Scholz: Trump's comments about Zelensky are "wrong and dangerous"
Photo: Bernd Elmenthaler/IMAGO
German Chancellor Olaf Scholz has strongly rejected US President Donald Trump's claim that Ukrainian leader Volodymyr Zelensky is a dictator. "It is simply wrong and dangerous to say that President Zelensky has no democratic legitimacy," Scholz said in an interview with the weekly Der Spiegel on Wednesday, February 19.

"The truth is that Volodymyr Zelensky is the legitimately elected head of state of Ukraine. The impossibility of holding fair elections in wartime is consistent with the provisions of the Ukrainian constitution and electoral laws. And no one has the right to claim otherwise," the German leader stressed.

He recalled that it was Russia, led by Vladimir Putin, that started the war against Ukraine. “Ukraine has been defending itself against Russia’s brutal aggression for almost three years. Every day,” Scholz said.

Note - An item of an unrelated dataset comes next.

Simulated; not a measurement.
{"material": "Y in Ni at 550 K", "family": "solutes at the grain boundaries of a chip's metals", "design": {"metal": "Ni", "solute": "Y", "kelvin": 550}, "subject": "A solute's segregation to high-angle grain boundaries of a metal", "method": "The DFT code: r²SCAN with PAW at 420 eV and Gaussian smearing of 0.2 eV, extrapolated to none, with spin where the host is Ni, and a starting spin on solutes that may keep one. One solute lies in a cube of 108 atoms, or at one of three high-angle boundaries in a periodic bicrystal of 88 to 100. The learned potential PET-OMat (or PET-MAD, for O and F in Ni) picks up to four sites at each, and DFT relaxes them. The boundaries' widths, the harmonic vibrations and the thermal expansion come from such a potential. White and Coghlan's isotherm combines the sites. Each energy is corrected, from DFT's stress, for the strain that the cell would release if the grain could swell or the boundary widen. The boundary's stiffness is the potential's.", "check_against_measurements": {"summary": "Fourteen pairs, eleven in Cu or Ni and one each in Al, Pt and Nb, were compared with tracer diffusion, Auger spectra, microanalysis and boundary energies (among them Divinski and co-workers' on Ag, Bi, Ge and Ni in Cu), whose methods can differ by 0.3 eV, and by 0.9 for Fe in Cu. The change between two solutes, which was tested only in Cu and Ni, was 0.28 eV off, against 0.46 for predicting no change (in Cu alone, 0.27 against 0.34), with 17 of 18 large changes in the right direction, and our values were on average 0.2 eV too strong, and up to 0.5, or 0.7 for Co in Nb, a metal that isn't offered because one of our boundaries in it is unsound. The measured values were about 0.6 of ours, so the error grows with the strength, and none stronger than −1.1 eV was checked outside Fe. In Fe, which isn't offered, ten pairs did worse than predicting no change (0.55 against 0.35). Six more pairs, whose measurements are probably only bounds, came out 0.2 to 0.7 eV stronger than those, and nothing checks a solute in Ag, the deepest site or the added volume. The clean boundaries' energies, which the reports print, failed a check against hot metals (0.92 J/m² in Cu, against 0.63).", "properties": {"free energy of segregation to the boundaries": {"bar": "missed, with an error in a change of 0.28 eV on the fourteen pairs that we picked after seeing the measurements and before calculating, which is just at the bar and beats the 0.46 of predicting no change, and of 0.47 eV, with 12 of 18 large changes in the right direction, under the rules as first written, where predicting no change gives 0.39", "least_change_taken_as_resolved": "0.55 eV"}}, "failed": {"a clean boundary's energy": "an error in a change of 0.60 in the logarithm, against a bar of 0.30 and 0.50 for predicting no change"}}, "limits": "Three ordered boundaries stand for a polycrystal's. The sites fill independently, so solutes neither attract nor repel one another, beyond their own images 7 to 10 Å away. Whether the solute would dissolve or precipitate isn't tested. A site is set aside if the boundary rebuilds around it and stays so without the solute. In the small cell one grain can slide about 1 Å towards a solute. Such sites are kept, and their number is rough. A solute with no preference comes out near −0.05 eV, since the sites that are counted can make several monolayers. A solute with spin starts from one state in each cell, and no lower one is sought. In test cells of non-magnetic metals, of which only Cu's had a grain boundary, other starts lowered none by more than 0.13 eV, except Co in Au (0.7 eV).", "values": [{"property": "volume that one dissolved atom adds", "value": 13.609, "unit": "Å³"}, {"property": "free energy of segregation to the boundaries", "value": -1.671, "unit": "eV"}, {"property": "segregation energy at the deepest site that was calculated", "value": -1.848, "unit": "eV"}], "free_energy_of_segregation_eV_by_kelvin": {"400": -1.71, "500": -1.683, "600": -1.66, "700": -1.638, "800": -1.619, "900": -1.601}, "report": "Ni is fcc here, with a = 3.478 Å and a bulk modulus of 220 GPa, and is ferromagnetic, with 0.80 µB an atom.\nIn the grain, Y (in place of one Ni, 12 neighbours at 2.59 Å and the next at 3.47) changes the volume by +13.61 Å³, or +129% of one Ni atom's. The learned potential PET-OMat relaxed that cell, and r²SCAN relaxed it further.\nThe energy to move one Y from the grain to each site, without vibrations, so that a negative one attracts it. The learned potential PET-OMat picked and first relaxed these sites, and r²SCAN in the DFT code relaxed them further wherever its forces asked for that. A site's number names a place in that clean boundary, and is the same for every solute in this metal. Its count can take in other sites that are nearly alike.\n  Σ5(210) tilt, clean 1.42 J/m² at 0 K:\n    -1.85 eV, counted as 7.4 sites/nm² (in place of one Ni, 0.0 Å from site 3, 12 neighbours at 2.68–2.73 Å and the next at 3.39)\n    -1.84 eV, counted as 7.4 sites/nm² (in place of one Ni, with the grains slid, 15 neighbours at 2.56–3.05 Å and the next at 3.45)\n    -1.80 eV, counted as 7.4 sites/nm² (in place of one Ni, 0.5 Å from site 2, 15 neighbours at 2.56–3.09 Å and the next at 3.42)\n    Sites set aside, since the metal stayed rebuilt in the potential once the solute was gone: 1.\n  Σ9(221) tilt, clean 1.30 J/m² at 0 K:\n    -1.62 eV, counted as 11.0 sites/nm² (in place of one Ni, 0.5 Å from site 2, with like sites only 2.46 Å apart, 13 neighbours at 2.43–3.00 Å and the next at 3.22)\n    Sites set aside, since the metal stayed rebuilt in the potential once the solute was gone: 1.\n  Σ5(100) twist, clean 1.24 J/m² at 0 K:\n    -1.52 eV, counted as 6.6 sites/nm² (in place of one Ni, with the grains slid, 12 neighbours at 2.65–2.69 Å and the next at 3.35)\n    -1.46 eV, counted as 6.6 sites/nm² (in place of one Ni, 0.2 Å from site 4, 12 neighbours at 2.66–2.69 Å and the next at 3.37)\nTo the three boundaries together, at 550 K and a quarter of a monolayer, the free energy of segregation is -1.67 eV. It would be -1.75 without the vibrations and thermal expansion, which are the learned potential's, on the structures that it relaxed.", "cells": [{"cell": "clean grain", "dft_version": "0.2.0", "k_mesh": [6, 6, 6], "energy_eV": -631290.782181443, "stress_GPa": [[-0.0694, 0.0, 0.0], [0.0, -0.0694, -0.0], [0.0, -0.0, -0.0694]], "total_site_moment_bohr_magnetons": 86.29, "start_made_by": "the ideal lattice", "start_angstrom": {"symbols": ["Ni", "Ni", "Ni", "Ni", "Ni", "Ni", "Ni", "Ni", "Ni", "Ni", "Ni", "Ni", "Ni", "Ni", "Ni", "Ni", "Ni", "Ni", "Ni", "Ni", "Ni", "Ni", "Ni", "Ni", "Ni", "Ni", "Ni", "Ni", "Ni", "Ni", "Ni", "Ni", "Ni", "Ni", "Ni", "Ni", "Ni", "Ni", "Ni", "Ni", "Ni", "Ni", "Ni", "Ni", "Ni", "Ni", "Ni", "Ni", "Ni", "Ni", "Ni", "Ni", "Ni", "Ni", "Ni", "Ni", "Ni", "Ni", "Ni", "Ni", "Ni", "Ni", "Ni", "Ni", "Ni", "Ni", "Ni", "Ni", "Ni", "Ni", "Ni", "Ni", "Ni", "Ni", "Ni", "Ni", "Ni", "Ni", "Ni", "Ni", "Ni", "Ni", "Ni", "Ni", "Ni", "Ni", "Ni", "Ni", "Ni", "Ni", "Ni", "Ni", "Ni", "Ni", "Ni", "Ni", "Ni", "Ni", "Ni", "Ni", "Ni", "Ni", "Ni", "Ni", "Ni", "Ni", "Ni", "Ni"], "cell": [[10.4352, 0.0, 0.0], [0.0, 10.4352, 0.0], [0.0, 0.0, 10.4352]], "positions": [[0.0, 0.0, 0.0], [0.0, 1.7392, 1.7392], [1.7392, 0.0, 1.7392], [1.7392, 1.7392, 0.0], [0.0, 0.0, 3.4784], [0.0, 1.7392, 5.2176], [1.7392, 0.0, 5.2176], [1.7392, 1.7392, 3.4784], [0.0, 0.0, 6.9568], [0.0, 1.7392, 8.696], [1.7392, 0.0, 8.696], [1.7392, 1.7392, 6.9568], [0.0, 3.4784, 0.0], [0.0, 5.2176, 1.7392], [1.7392, 3.4784, 1.7392], [1.7392, 5.2176, 0.0], [0.0, 3.4784, 3.4784], [0.0, 5.2176, 5.2176], [1.7392, 3.4784, 5.2176], [1.7392, 5.2176, 3.4784], [0.0, 3.4784, 6.9568], [0.0, 5.2176, 8.696], [1.7392, 3.4784, 8.696], [1.7392, 5.2176, 6.9568], [0.0, 6.9568, 0.0], [0.0, 8.696, 1.7392], [1.7392, 6.9568, 1.7392], [1.7392, 8.696, 0.0], [0.0, 6.9568, 3.4784], [0.0, 8.696, 5.2176], [1.7392, 6.9568, 5.2176], [1.7392, 8.696, 3.4784], [0.0, 6.9568, 6.9568], [0.0, 8.696, 8.696], [1.7392, 6.9568, 8.696], [1.7392, 8.696, 6.9568], [3.4784, 0.0, 0.0], [3.4784, 1.7392, 1.7392], [5.2176, 0.0, 1.7392], [5.2176, 1.7392, 0.0], [3.4784, 0.0, 3.4784], [3.4784, 1.7392, 5.2176], [5.2176, 0.0, 5.2176], [5.2176, 1.7392, 3.4784], [3.4784, 0.0, 6.9568], [3.4784, 1.7392, 8.696], [5.2176, 0.0, 8.696], [5.2176, 1.7392, 6.9568], [3.4784, 3.4784, 0.0], [3.4784, 5.2176, 1.7392], [5.2176, 3.4784, 1.7392], [5.2176, 5.2176, 0.0], [3.4784, 3.4784, 3.4784], [3.4784, 5.2176, 5.2176], [5.2176, 3.4784, 5.2176], [5.2176, 5.2176, 3.4784], [3.4784, 3.4784, 6.9568], [3.4784, 5.2176, 8.696], [5.2176, 3.4784, 8.696], [5.2176, 5.2176, 6.9568], [3.4784, 6.9568, 0.0], [3.4784, 8.696, 1.7392], [5.2176, 6.9568, 1.7392], [5.2176, 8.696, 0.0], [3.4784, 6.9568, 3.4784], [3.4784, 8.696, 5.2176], [5.2176, 6.9568, 5.2176], [5.2176, 8.696, 3.4784], [3.4784, 6.9568, 6.9568], [3.4784, 8.696, 8.696], [5.2176, 6.9568, 8.696], [5.2176, 8.696, 6.9568], [6.9568, 0.0, 0.0], [6.9568, 1.7392, 1.7392], [8.696, 0.0, 1.7392], [8.696, 1.7392, 0.0], [6.9568, 0.0, 3.4784], [6.9568, 1.7392, 5.2176], [8.696, 0.0, 5.2176], [8.696, 1.7392, 3.4784], [6.9568, 0.0, 6.9568], [6.9568, 1.7392, 8.696], [8.696, 0.0, 8.696], [8.696, 1.7392, 6.9568], [6.9568, 3.4784, 0.0], [6.9568, 5.2176, 1.7392], [8.696, 3.4784, 1.7392], [8.696, 5.2176, 0.0], [6.9568, 3.4784, 3.4784], [6.9568, 5.2176, 5.2176], [8.696, 3.4784, 5.2176], [8.696, 5.2176, 3.4784], [6.9568, 3.4784, 6.9568], [6.9568, 5.2176, 8.696], [8.696, 3.4784, 8.696], [8.696, 5.2176, 6.9568], [6.9568, 6.9568, 0.0], [6.9568, 8.696, 1.7392], [8.696, 6.9568, 1.7392], [8.696, 8.696, 0.0], [6.9568, 6.9568, 3.4784], [6.9568, 8.696, 5.2176], [8.696, 6.9568, 5.2176], [8.696, 8.696, 3.4784], [6.9568, 6.9568, 6.9568], [6.9568, 8.696, 8.696], [8.696, 6.9568, 8.696], [8.696, 8.696, 6.9568]]}, "relaxed_by_dft_angstrom": {"symbols": ["Ni", "Ni", "Ni", "Ni", "Ni", "Ni", "Ni", "Ni", "Ni", "Ni", "Ni", "Ni", "Ni", "Ni", "Ni", "Ni", "Ni", "Ni", "Ni", "Ni", "Ni", "Ni", "Ni", "Ni", "Ni", "Ni", "Ni", "Ni", "Ni", "Ni", "Ni", "Ni", "Ni", "Ni", "Ni", "Ni", "Ni", "Ni", "Ni", "Ni", "Ni", "Ni", "Ni", "Ni", "Ni", "Ni", "Ni", "Ni", "Ni", "Ni", "Ni", "Ni", "Ni", "Ni", "Ni", "Ni", "Ni", "Ni", "Ni", "Ni", "Ni", "Ni", "Ni", "Ni", "Ni", "Ni", "Ni", "Ni", "Ni", "Ni", "Ni", "Ni", "Ni", "Ni", "Ni", "Ni", "Ni", "Ni", "Ni", "Ni", "Ni", "Ni", "Ni", "Ni", "Ni", "Ni", "Ni", "Ni", "Ni", "Ni", "Ni", "Ni", "Ni", "Ni", "Ni", "Ni", "Ni", "Ni", "Ni", "Ni", "Ni", "Ni", "Ni", "Ni", "Ni", "Ni", "Ni", "Ni"], "cell": [[10.4352, 0.0, 0.0], [0.0, 10.4352, 0.0], [0.0, 0.0, 10.4352]], "positions": [[-0.0, -0.0, -0.0], [-0.0, 1.7392, 1.7392], [1.7392, -0.0, 1.7392], [1.7392, 1.7392, -0.0], [-0.0, -0.0, 3.4784], [-0.0, 1.7392, 5.2176], [1.7392, -0.0, 5.2176], [1.7392, 1.7392, 3.4784], [-0.0, -0.0, 6.9568], [-0.0, 1.7392, 8.696], [1.7392, -0.0, 8.696], [1.7392, 1.7392, 6.9568], [-0.0, 3.4784, -0.0], [-0.0, 5.2176, 1.7392], [1.7392, 3.4784, 1.7392], [1.7392, 5.2176, -0.0], [-0.0, 3.4784, 3.4784], [-0.0, 5.2176, 5.2176], [1.7392, 3.4784, 5.2176], [1.7392, 5.2176, 3.4784], [-0.0, 3.4784, 6.9568], [-0.0, 5.2176, 8.696], [1.7392, 3.4784, 8.696], [1.7392, 5.2176, 6.9568], [-0.0, 6.9568, -0.0], [-0.0, 8.696, 1.7392], [1.7392, 6.9568, 1.7392], [1.7392, 8.696, -0.0], [-0.0, 6.9568, 3.4784], [-0.0, 8.696, 5.2176], [1.7392, 6.9568, 5.2176], [1.7392, 8.696, 3.4784], [-0.0, 6.9568, 6.9568], [-0.0, 8.696, 8.696], [1.7392, 6.9568, 8.696], [1.7392, 8.696, 6.9568], [3.4784, -0.0, -0.0], [3.4784, 1.7392, 1.7392], [5.2176, -0.0, 1.7392], [5.2176, 1.7392, -0.0], [3.4784, -0.0, 3.4784], [3.4784, 1.7392, 5.2176], [5.2176, -0.0, 5.2176], [5.2176, 1.7392, 3.4784], [3.4784, -0.0, 6.9568], [3.4784, 1.7392, 8.696], [5.2176, -0.0, 8.696], [5.2176, 1.7392, 6.9568], [3.4784, 3.4784, -0.0], [3.4784, 5.2176, 1.7392], [5.2176, 3.4784, 1.7392], [5.2176, 5.2176, -0.0], [3.4784, 3.4784, 3.4784], [3.4784, 5.2176, 5.2176], [5.2176, 3.4784, 5.2176], [5.2176, 5.2176, 3.4784], [3.4784, 3.4784, 6.9568], [3.4784, 5.2176, 8.696], [5.2176, 3.4784, 8.696], [5.2176, 5.2176, 6.9568], [3.4784, 6.9568, -0.0], [3.4784, 8.696, 1.7392], [5.2176, 6.9568, 1.7392], [5.2176, 8.696, -0.0], [3.4784, 6.9568, 3.4784], [3.4784, 8.696, 5.2176], [5.2176, 6.9568, 5.2176], [5.2176, 8.696, 3.4784], [3.4784, 6.9568, 6.9568], [3.4784, 8.696, 8.696], [5.2176, 6.9568, 8.696], [5.2176, 8.696, 6.9568], [6.9568, -0.0, -0.0], [6.9568, 1.7392, 1.7392], [8.696, -0.0, 1.7392], [8.696, 1.7392, -0.0], [6.9568, -0.0, 3.4784], [6.9568, 1.7392, 5.2176], [8.696, -0.0, 5.2176], [8.696, 1.7392, 3.4784], [6.9568, -0.0, 6.9568], [6.9568, 1.7392, 8.696], [8.696, -0.0, 8.696], [8.696, 1.7392, 6.9568], [6.9568, 3.4784, -0.0], [6.9568, 5.2176, 1.7392], [8.696, 3.4784, 1.7392], [8.696, 5.2176, -0.0], [6.9568, 3.4784, 3.4784], [6.9568, 5.2176, 5.2176], [8.696, 3.4784, 5.2176], [8.696, 5.2176, 3.4784], [6.9568, 3.4784, 6.9568], [6.9568, 5.2176, 8.696], [8.696, 3.4784, 8.696], [8.696, 5.2176, 6.9568], [6.9568, 6.9568, -0.0], [6.9568, 8.696, 1.7392], [8.696, 6.9568, 1.7392], [8.696, 8.696, -0.0], [6.9568, 6.9568, 3.4784], [6.9568, 8.696, 5.2176], [8.696,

Trump’s statements about Zelensky were also criticized by German Foreign Minister Annalena Berbock and Vice Chancellor Robert Habeck, head of the Federal Ministry for Economic Affairs. “If you don’t write hasty posts on social media, but look carefully at the real world, it becomes clear who in Europe is forced to live under a dictatorship: these are the people in Russia, the people in Belarus,” Berbock said in an interview with the public television channel ZDF. “The Ukrainians fight every day for their free democracy, and we, Europeans, support them on their path to the European Union in order to strengthen our democratic states together,” the German Foreign Minister added.

“The statement by the US president is shocking. This is an unprecedented distortion of reality and extremely dangerous rhetoric. The truth is that Putin attacked democratic Ukraine,” Robert Habeck wrote on the X social network.

Trump says Zelensky's approval rating in Ukraine is just 4 percent

A day earlier, Donald Trump called on Zelensky to hold presidential elections in Ukraine, claiming that the Ukrainian leader's approval rating had fallen to four percent. Zelensky responded by calling Trump's statement "disinformation from Russia." During a press conference, the Ukrainian president cited a poll conducted by the Kiev International Institute of Sociology, which showed that 57 percent of citizens trust him as of February 2025.